- From: Michael[tm] Smith <mike@w3.org>
- Date: Tue, 12 Jul 2016 19:56:57 +0900
- To: Martin J. Dürst <duerst@it.aoyama.ac.jp>
- Cc: Felix Sasaki <fsasaki@w3.org>, public-i18n-its-ig@w3.org
- Message-ID: <20160712105657.GV4628@sideshowbarker.net>
Hi Martin, "Martin J. Dürst" <duerst@it.aoyama.ac.jp>, 2016-07-12 19:43 +0900: > The languages supported are probably these: > > https://github.com/shuyo/language-detection/tree/master/profiles. Yep > Looking at some of the files, they contain counts for single letters, > bigramms, and sometimes trigramms.

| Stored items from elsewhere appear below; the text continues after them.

r2SCAN+rVV10 run on Zn₂GeTe₄ in P3̄m1, #164, (112̄0) face finished: surface energy = 0.2 J/m2
DFT (r2SCAN) run on Ni2HfGa in Fm-3m, elements: metals finished: energy of the cheapest swap of two unlike atoms = 1.66 eV
r2SCAN+rVV10 run on Cu₄Pt₅IrTe₁₁I₄ in C2/m, #12 finished: density = 8.35 g/cm³, energy above competing phases = 84 meV/atom, cohesive energy = 3.79 eV/atom, states at Fermi level = 0.21 per eV per atom
hybrid DFT (HSE06) run on Ga₃RhO₆ in P2₁/m, #11 finished: calculated band gap = 3.3 eV
DFT (r2SCAN) run on YMnFeSi₂ in I4̄m2, #119 finished: formation energy = -0.6 eV/atom
DFT (r2SCAN) run on Gd₃Be₄ScAl₄O₁₆ in Pm, #6 (remark: the magnetic order is undecided) finished: magnetic moment = 0.2 μB/atom
r2SCAN+rVV10 run on In2Sn2Te3 in R-3m finished: bulk modulus = 38 GPa
the study of adsorption in BEEF-vdW (on RPBE's structures) run on PdTi₄Te₈ in P3̄m1, #164, (022̄1) face finished: spread of the adsorption energy of Cl over BEEF-vdW's ensemble = 0.30 eV
HSEsol run on (NH₄)₃NaSn₄F₁₂ in P1, #1 finished: calculated band gap = 4.7 eV
DFT (r2SCAN) run on CaRh₂Ga₂ in Fddd, #70 finished: surface energy of the lowest termination of the easiest face = 0.84 J/m², work function of the lowest termination of the easiest face = 2.32 eV, share of Rh in the easiest face as seen from above = 27 %
r2SCAN+rVV10 run on BaMgTe₂ in R3̄m, #166 finished: magnetic moment = 0.0 μB/atom
G0W0 from r2SCAN (with r2SCAN's spin-orbit coupling added) run on BiAsO4 in I41/a finished: calculated least direct gap by G0W0 with spin-orbit coupling = 4.48 eV, calculated excess of the least direct gap over the band gap by G0W0 with spin-orbit coupling = 0.11 eV
B3LYP run on cubic BaSnO3 in Pm-3m finished: volume = 14 Å³/atom [lab value: volume = 13.87 Å³/atom (diffraction)]
r2SCAN+rVV10 run on bismuth disulfide in C2/m, #12 finished: density = 6.29 g/cm³, energy above competing phases = 10 meV/atom, cohesive energy = 3.24 eV/atom
DFT (r2SCAN) run on SrLa₄Al₆O₁₆ in Pm, #6 finished: density = 5.45 g/cm³, energy above competing phases = 112 meV/atom, cohesive energy = 6.56 eV/atom
DFT (r2SCAN) run on Zr₁₂Co₁₅Al₃₂ in R3̄m, #166 finished: shear modulus = 101 GPa, Young's modulus = 244 GPa
HSE06 (with r2SCAN's spin-orbit coupling added) run on Bi₆MoO₉Cl₆ in C2/m, #12, gap: HSE06, wavelength: 589, thickness: 500 finished: calculated band gap with spin-orbit coupling = 3.14 eV, calculated excess of the least direct gap over the band gap with spin-orbit coupling = 0.19 eV
r2SCAN+rVV10 run on Ca3GeI2 in C2/m finished: volume = 33 Å³/atom
DFT (r2SCAN) run on NaBC6 in P-6 finished: density = 1.96 g/cm³, energy above competing phases = 56 meV/atom, cohesive energy = 6.69 eV/atom, states at Fermi level = 0.00 per eV per atom
r2SCAN+rVV10 run on MgMo₃S₄ in P1, #1, neutral S vacancy, S-rich finished: formation energy = 3.6 eV
DFT (r2SCAN) run on NdYGaAlO₆ in P1̄, #2 finished: bulk modulus = 198 GPa
derived from HSE06, and from the study of self-trapping (r2SCAN+rVV10, with the carrier's self-interaction removed) run on Mg₃Zn₁₂AlOF₃₁ in P1, #1 finished: calculated band gap less the depth of the self-trapped hole's level = 1.65 eV
hybrid DFT (HSE06) run on KB₄C₂N₃ in Amm2, #38 finished: calculated band gap = 2.6 eV
r2SCAN+rVV10 run on Rb₂ClF·2H₂O in Pmm2, #25 finished: density = 2.55 g/cm³, cohesive energy = 3.54 eV/atom
DFT (r2SCAN) run on NiZnAs in P4/nmm, #129, (111) face, no spin finished: surface energy = 0.9 J/m2
hybrid DFT (HSE06) run on cadmium metagermanate ilmenite finished: volume = 11 Å³/atom [lab value: CdGeO3 (C2/c): volume = 13.41 Å³/atom (diffraction)]
r2SCAN+rVV10 run on Cs₄Li₂SiAs₂Te₂ in P2/c, #13 finished: formation energy = -0.9 eV/atom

The Korean one is particularly large, > but the Japanese seems to be using patterns, as the only Kana it contains > are あ and ア(Hiragana and Katakana a). > > The slide sets linked from the overview page provide quite a bit of > background. > > Another question is what happens with mixed texts. The library has an API that returns not just a single language but instead a set of languages weighted by calculated probabilities of each language being the main language of the input. https://github.com/shuyo/language-detection/blob/wiki/Tutorial.md#detectorgetprobabilities https://cdn.rawgit.com/shuyo/language-detection/master/doc/com/cybozu/labs/langdetect/Detector.html#getProbabilities() https://github.com/shuyo/language-detection/blob/master/src/com/cybozu/labs/langdetect/Detector.java#L220 https://github.com/shuyo/language-detection/blob/master/src/com/cybozu/labs/langdetect/Detector.java#L339 So in the case of mixed texts I would expect that you’d end up with that API returning at least two languages with relatively probabilities. In my implementation I am currently doing something fairly crude, which is that when I get the output from that API, I just take the first one with a probability higher than 90% (the API returns an ordered list). https://github.com/validator/validator/blob/master/src/nu/validator/servlet/LanguageDetectingXMLReaderWrapper.java#L236 If the API doesn’t return a language with at least a 90% probability indicated, then my code doesn’t set a language but instead just leaves it undetermined. —Mike -- Michael[tm] Smith https://people.w3.org/mike
Received on Tuesday, 12 July 2016 10:57:23 UTC